Perhaps ironically, it’s not during the meltdown that many stumble but shortly thereafter. Those mistake are surprisingly common and most of them have a common root in impatience. After getting used to seeing that balance go up and up much more quickly, it can be a little less inspiring to watch the rather plodding advancement of 4%-6% returns. Here are the common mistakes to avoid during times like these.
Take On Increased Risk
Trying to get returns back up, investors will sometimes get impatient and greatly expand their level of risk chasing returns. Do that long enough and you will lose money, big money. Investments with a high risk premium, meaning they pay a higher return, are weighing that risk against losing your entire investment.
Get Too Conservative
The opposite side of that coin is pulling your money out of the stock market and putting it in bond funds or a money market account. Sure, you’ve lowered both your risk and perceived volatility but you’ve also hobbled your returns. By going too conservative, you’ve basically decided to slow the rate of loss to inflation.
Trying To Time The Market
You’d do well to remember the old saying that the market can stay irrational longer than you can remain solvent. You may save a few bucks here and there, just by pure, dumb luck but it’s a losing strategy. Some funds take days to clear and trading individual stocks is a loser.

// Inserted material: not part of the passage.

300 K from the Boltzmann transport equation with r2SCAN of 37.08 W/m-K, a r2SCAN-BTE orientationally averaged lattice thermal conductivity at 300 K in the isotopically pure limit of 27.95 W/m-K, a Γ$_{4ph}$/Γ$_{total}$ of heat-carrying phonons at 300 K (r2SCAN, BTE) of 4.0 %, a thermal-conductivity-weighted median phonon mean free path at 300 K from r2SCAN BTE calculations of 64.4 nm, a lattice thermal conductivity κ$_a$ at 300 K from r2SCAN BTE calculations of 22.27 W/m-K and a component of the lattice thermal conductivity tensor along b at 300 K (DFT-r2SCAN, BTE) of 21.96 W/m-K. r2SCAN meta-GGA predicts that CaNaKSiS$_4$ (space group Cc) has a maximum directional lattice thermal conductivity at 300 K from the Boltzmann transport equation with r2SCAN of 1.86 W/m-K. r2SCAN+rVV10 gives InGaTe2 (space group R3m) (temperature: 300) a maximum directional lattice thermal conductivity at 300 K from the Boltzmann transport equation with r2SCAN of 8.42 W/m-K, a r2SCAN-BTE orientationally averaged lattice thermal conductivity at 300 K in the isotopically pure limit of 6.13 W/m-K, a Γ$_{4ph}$/Γ$_{total}$ of heat-carrying phonons at 300 K (r2SCAN, BTE) of 12.6 %, a thermal-conductivity-weighted median phonon mean free path at 300 K from r2SCAN BTE calculations of 76.8 nm, a lattice thermal conductivity κ$_a$ at 300 K from r2SCAN BTE calculations of 8.42 W/m-K and a component of the lattice thermal conductivity tensor along b at 300 K (DFT-r2SCAN, BTE) of 8.42 W/m-K. r2SCAN+rVV10 predicts that technetium tetrafluoride (space group I4/mmm) (temperature: 300) (remark: without scattering by spins) has a maximum directional lattice thermal conductivity at 300 K from the Boltzmann transport equation with r2SCAN of 9.77 W/m-K, a r2SCAN-BTE orientationally averaged lattice thermal conductivity at 300 K in the isotopically pure limit of 7.48 W/m-K, a lattice thermal conductivity κ$_a$ at 300 K from r2SCAN BTE calculations of 9.77 W/m-K, a component of the lattice thermal conductivity tensor along b at 300 K (DFT-r2SCAN, BTE) of 9.77 W/m-K and a c-axis phonon thermal conductivity κ$_{ph}$ at T = 300 K (Boltzmann transport equation, r²SCAN meta-GGA) of 2.89 W/m-K. r2SCAN meta-GGA predicts that TiCs$_4$SiAs$_4$ (space group I222) (temperature: 300) has a maximum directional lattice thermal conductivity at 300 K from the Boltzmann transport equation with r2SCAN of 1.32 W/m-K, a r2SCAN-BTE orientationally averaged lattice thermal conductivity at 300 K in the isotopically pure limit of 0.65 W/m-K, a Γ$_{4ph}$/Γ$_{total}$ of heat-carrying phonons at 300 K (r2SCAN, BTE) of 10.9 %, a thermal-conductivity-weighted median phonon mean free path at 300 K from r2SCAN BTE calculations of 5.1 nm, a lattice thermal conductivity κ$_a$ at 300 K from r2SCAN BTE calculations of 0.35 W/m-K and a component of the lattice thermal conductivity tensor along b at 300 K (DFT-r2SCAN, BTE) of 0.25 W/m-K. r2SCAN meta-GGA gives Mg$_2$AlO$_5$B (space group Pbam) (temperature: 300) a maximum directional lattice thermal conductivity at 300 K from the Boltzmann transport equation with r2SCAN of 29.05 W/m-K, a r2SCAN-BTE orientationally averaged lattice thermal conductivity at 300 K in the isotopically pure limit of 19.66 W/m-K, a Γ$_{4ph}$/Γ$_{total}$ of heat-carrying phonons at 300 K (r2SCAN, BTE) of 5.0 %, a thermal-conductivity-weighted median phonon mean free path at 300 K from r2SCAN BTE calculations of 31.4 nm, a lattice thermal conductivity κ$_a$ at 300 K from r2SCAN BTE calculations of 16.23 W/m-K and a component of the lattice thermal conductivity tensor along b at 300 K (DFT-r2SCAN, BTE) of 12.14 W/m-K. r2SCAN+rVV10 predicts that Zn$_3$Te$_2$Se (space group Cc) has a maximum directional lattice thermal conductivity at 300 K from the Boltzmann transport equation with r2SCAN of 11.40 W/m-K. r2SCAN+rVV10 gives CdGe$_6$Te$_7$ (space group R3) (temperature: 300) a maximum directional lattice thermal conductivity at 300 K from the Boltzmann transport equation with r2SCAN of 1.04 W/m-K, a r2SCAN-BTE orientationally averaged lattice thermal conductivity at 300 K in the isotopically pure limit of 0.92 W/m-K, a Γ$_{4ph}$/Γ$_{total}$ of heat-carrying phonons at 300 K (r2SCAN, BTE) of 16.0 %, a thermal-conductivity-weighted median phonon mean free path at 300 K from r2SCAN BTE calculations of 9.0 nm, a lattice thermal conductivity κ$_a$ at 300 K from r2SCAN BTE calculations of 1.04 W/m-K and a component of the lattice thermal conductivity tensor along b at 300 K (DFT-r2SCAN, BTE) of 1.04 W/m-K. r2SCAN meta-GGA gives SnAgCu$_2$P$_7$ (space group P2$_1$) a maximum directional lattice thermal conductivity at 300 K from the Boltzmann transport equation with r2SCAN of 2.21 W/m-K. r2SCAN+rVV10 gives half-Heusler SnCoTa (temperature: 300) a maximum directional lattice thermal conductivity at 300 K from the Boltzmann transport equation with r2SCAN of 24.61 W/m-K, a r2SCAN-BTE orientationally averaged lattice thermal conductivity at 300 K in the isotopically pure limit of 25.16 W/m-K, a Γ$_{4ph}$/Γ$_{total}$ of heat-carrying phonons at 300 K (r2SCAN, BTE) of 3.0 %, a thermal-conductivity-weighted median phonon mean free path at 300 K from r2SCAN BTE calculations of 56.1 nm, a lattice thermal conductivity κ$_a$ at 300 K from r2SCAN BTE calculations of 24.61 W/m-K and a component of the lattice thermal conductivity tensor along b at 300 K (DFT-r2SCAN, BTE) of 24.61 W/m-K. When it is measured, the thermal conductivity is 5.7 W/(m K) (300 K, less the electrons' part). r2SCAN+rVV10 gives CdSnP2 (space group P-4m2) (temperature: 300) a maximum directional lattice thermal conductivity at 300 K from the Boltzmann transport equation with r2SCAN of 20.44 W/m-K, a r2SCAN-BTE orientationally averaged lattice thermal conductivity at 300 K in the isotopically pure limit of 20.81 W/m-K, a Γ$_{4ph}$/Γ$_{total}$ of heat-carrying phonons at 300 K (r2SCAN, BTE) of 21.0 %, a thermal-conductivity-weighted median phonon mean free path at 300 K from r2SCAN BTE calculations of 172.7 nm, a lattice thermal conductivity κ$_a$ at 300 K from r2SCAN BTE calculations of 20.44 W/m-K and a component of the lattice thermal conductivity tensor along b at 300 K (DFT-r2SCAN, BTE) of 20.44 W/m-K. Experimentally, CdSnP2 (chalcopyrite, I-42d) has a thermal conductivity of 14 W/(m K) (300 K). r2SCAN meta-GGA predicts that Ni$_3$Zn$_{10}$O$_{16}$ (space group C2/m) (temperature: 300) has a maximum directional lattice thermal conductivity at 300 K from the Boltzmann transport equation with r2SCAN of 2.95 W/m-K, a r2SCAN-BTE orientationally averaged lattice thermal conductivity at 300 K in the isotopically pure limit of 2.30 W/m-K, a Γ$_{4ph}$/Γ$_{total}$ of heat-carrying phonons at 300 K (r2SCAN, BTE) of 18.6 %, a thermal-conductivity-weighted median phonon mean free path at 300 K from r2SCAN BTE calculations of 22.6 nm, a lattice thermal conductivity κ$_a$ at 300 K from r2SCAN BTE calculations of 2.80 W/m-K and a component of the lattice thermal conductivity tensor along b at 300 K (DFT-r2SCAN, BTE) of 2.13 W/m-K. r2SCAN+rVV10 gives In$_2$Cu$_2$Te$_3$S (space group C2) a maximum directional lattice thermal conductivity at 300 K from the Boltzmann transport equation with r2SCAN of 5.82 W/m-K. r2SCAN meta-GGA predicts that lutetium monochloride (space group P-6m2) (temperature: 300) (remark: without scattering by electrons; metallic, and in good metals electrons carry most of the heat; the lattice part leaves out scattering by electrons, so may be too high) has a maximum directional lattice thermal conductivity at 300 K from the Boltzmann transport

Watching Financial Television
Financial television and financial media are fountains of conventional wisdom with a heaping dash of sponsor promotion. Any company can buy a positive review on financial television or get one of its people on the show as a guest analyst. Change the channel. If the financial entertainment industry had any worthwhile advice, we’d all be millionaires.
This is a tactical mistake more than a strategic one. Rebalancing is how you position your investments for sudden changes in market dynamics. Rebalancing recognizes that different market sectors perform differently over time. For instance, if you’ve been steadily rebalancing for the last five years, that exercise forced you to sell some of your stocks and buy asset classes like gold and silver, which were getting beaten down by the strong dollar. In the early 2000s it was just the opposite. Gold and silver were moving higher and stocks were lower. Rebalancing would have had you selling some of your bullion in order to buy stocks back in those days.
It’s not easy to do the right thing and it’s rarely intuitive, but stick with a well diversified portfolio and rebalance regularly.